Human beings are extremely diverse and as such have multitude of roots. The democracy we know today has roots in the Ancient Greece. We sometimes call Greece the cradle of democracy. The world of the Middle East is, however, far more complex and despite taking on much of the Greek knowledge after the fall of the Roman Empire, not all of it was accepted as viable. Islam that probably is the most defining factor of the Middle East today is widely misinterpreted in the West and incredibly diverse within itself. For simplicity, I will mention only one example of such misinterpretation. The word “sharia” usually conjures very bad connotations in western minds, but it does not have to be so. Sharia is literally “the way of life”  and it is derived from Quran, life and sayings of the Prophet Muhammad. The misinterpretation lies within ‘fiqh’ which is jurisprudence responsible for interpretation of sharia. While some brutal regimes interpret it in a truly awful manner, it is not fair to say that sharia itself is evil. For many, ideal sharia (way of life) is what we have in the West, but Middle Eastern politics often prefers other interpretations.

The fundamental concept of our democracy is the separation of the church and state. To modify it for our purposes we could say that no modern democracy can exist if faith of any kind is involved in the political process. For great many Muslims the idea that God should have no part in direction of the country is simply ridiculous and there is little value in such secular life without God. As much as we can see their mistake in thinking that, they see our mistake in thinking the very same thing. One of the reasons why the USA was so surprised that no new government emerged in Iraq after the old one was deposed is that the Iraqi people simply don’t value what we value and have had no previous experience with democracy as we see it.

The Arab spring has clearly shown us what happens when we try to plant our ideas of democracy onto such different roots. One outcome is a despotic faith-based regime that destroys anything that is not deemed worthy or we create a new dictator who is worse than the previous one as it happened in Egypt. You could point to the example of Tunisia, but there I would claim that ‘exception confirms the rule’ and the system there is still very shaky. We must face the fact that we simply have no idea what an Islamic democracy should look like and regrettably the people in the Middle East have a very little idea about it themselves. The outlook is very grim, but we are not entirely out of options. We must finally put an end to the Cold War politics of propping up unworthy regimes, just to prevent possible greater evil. We must ask why we support Saudi Arabia more than we support Jordan ? Is it money or oil ? Is it because the Saudis have more influence ? The Saudi regime stands on legs of Wahhabi clergy who are one of the most radical sects of Islam while the King of Jordan has actually gone to considerable lengths to unite the world of Islam as shown by the Amman Message project from 2006.

Just to show that the problem is not just in the Middle East, we should also remind ourselves of our ‘success’ in Asia. Our unilateral dissemination of democracy has resulted in very undemocratic regimes and dictators that exist to this day. One example for all would be South Korea. It was built on foundations of an anti-communist dictator with full US support and since then it has gone through number of military dictatorships and while they currently have a woman president (which certainly is an achievement) we should not forget that she is the daughter of Korea’s greatest 70s dictator and has previously used the secret services to prop up her election campaign among other very undemocratic practices.

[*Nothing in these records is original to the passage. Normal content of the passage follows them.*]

Simulation summary

- tetragonal UNi₂Ge₂ [I4/mmm]: HSE06 density of electronic states g(E) within roughly 0.4 eV on either side of the Fermi level 0.399 states/eV per atom, maximum spin magnetic moment on a single atom 2.094 μB
- hexagonal TiRu₆Ge₆ [P6/mmm]: HSE06 density of electronic states g(E) within roughly 0.4 eV on either side of the Fermi level 0.342 states/eV per atom, spin polarization ratio near the Fermi energy -28.45 %, maximum spin magnetic moment on a single atom 0.681 μB
- trigonal Sn₃SSe₃Te₂ [P3m1], P3m1 atomic arrangement with 12% mixed pairs: mTASK density of electronic states g(E) within roughly 0.4 eV on either side of the Fermi level 0.153 states/eV per atom
- tetragonal Ba₆Bi₃N₂ [I4/mmm]: HSE06 (remark: doubtful: it relaxed to a cell whose proportions differ from the given one's by over 8%) density of electronic states g(E) within roughly 0.4 eV on either side of the Fermi level 0.599 states/eV per atom
- trigonal TiVSn₂S₈ [P-3m1]: r2SCAN+D3(BJ) density of electronic states g(E) within roughly 0.4 eV on either side of the Fermi level 0.244 states/eV per atom, spin polarization ratio near the Fermi energy 71.53 %, maximum spin magnetic moment on a single atom 1.265 μB
- tetragonal Mn₂RuGa [P4/mmm], under 8 GPa pressure: LDA density of electronic states g(E) within roughly 0.4 eV on either side of the Fermi level 0.807 states/eV per atom, maximum spin magnetic moment on a single atom 2.652 μB
- MgIr2O6 [P42/mnm]: r2SCAN density of electronic states g(E) within roughly 0.4 eV on either side of the Fermi level 0.487 states/eV per atom
- Ag2AuCu5 [Imma]: PBEsol density of electronic states g(E) within roughly 0.4 eV on either side of the Fermi level 0.272 states/eV per atom, energy per atom referenced to the Cmmm atomic arrangement -9.341 meV per atom
- PtSn2Ta2S10 [P-3m1]: PBEsol density of electronic states g(E) within roughly 0.4 eV on either side of the Fermi level 0.246 states/eV per atom
- triclinic ordered SrMgZn₀.₅Hg₁.₅Si₂ [P1], Cm atomic arrangement with 39% mixed pairs: r2SCAN density of electronic states g(E) within roughly 0.4 eV on either side of the Fermi level 0.149 states/eV per atom
- cubic MgCr₅Se₈ [F-43m]: PBEsol density of electronic states g(E) within roughly 0.4 eV on either side of the Fermi level 0.304 states/eV per atom, spin polarization ratio near the Fermi energy 97.84 %, maximum spin magnetic moment on a single atom 3.478 μB
- rhombohedral Zr₂VAl₃ [R-3m], treated as non-magnetic: r2SCAN density of electronic states g(E) within roughly 0.4 eV on either side of the Fermi level 0.823 states/eV per atom
- hexagonal Na₃Al₃Ga₂N₆ [P-6]: PBEsol density of electronic states g(E) within roughly 0.4 eV on either side of the Fermi level 0.240 states/eV per atom
- tetragonal MgPt₂Ni [P4/mmm], ferromagnetic: r2SCAN density of electronic states g(E) within roughly 0.4 eV on either side of the Fermi level 0.637 states/eV per atom, spin polarization ratio near the Fermi energy -41.22 %, Hill shear modulus 80.90 GPa, Young's modulus (Voigt–Reuss–Hill average) 211.4 GPa, elastic stiffness constant C11 262.9 GPa, elastic stiffness constant C12 143.6 GPa
- orthorhombic Ti₂NbNi₃Cu₃Al₃ [Imm2], under 10 GPa pressure: vdW-DF-C09 density of electronic states g(E) within roughly 0.4 eV on either side of the Fermi level 0.359 states/eV per atom
- WNbSeTe3 [P3m1], +0.75% shear strain between [1-100] and [11-20]: TM density of electronic states g(E) within roughly 0.4 eV on either side of the Fermi level 0.497 states/eV per atom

It is time to stop sacrificing human rights and universal values for short-term gain. It is time to acknowledge that forcing our ‘righteous’ system on everybody else is not the right path. Just to be clear, this is not an advocacy of despotic dictatorships and ideologies or call for abandonment of the struggle for a fair world, but a call for greater co-operation with the actual people who have to live in the actual countries we meddle in in order to create the future that they want to live in, not the future we dream about. Kale is surely healthy, but you can’t force it down everyone’s throat.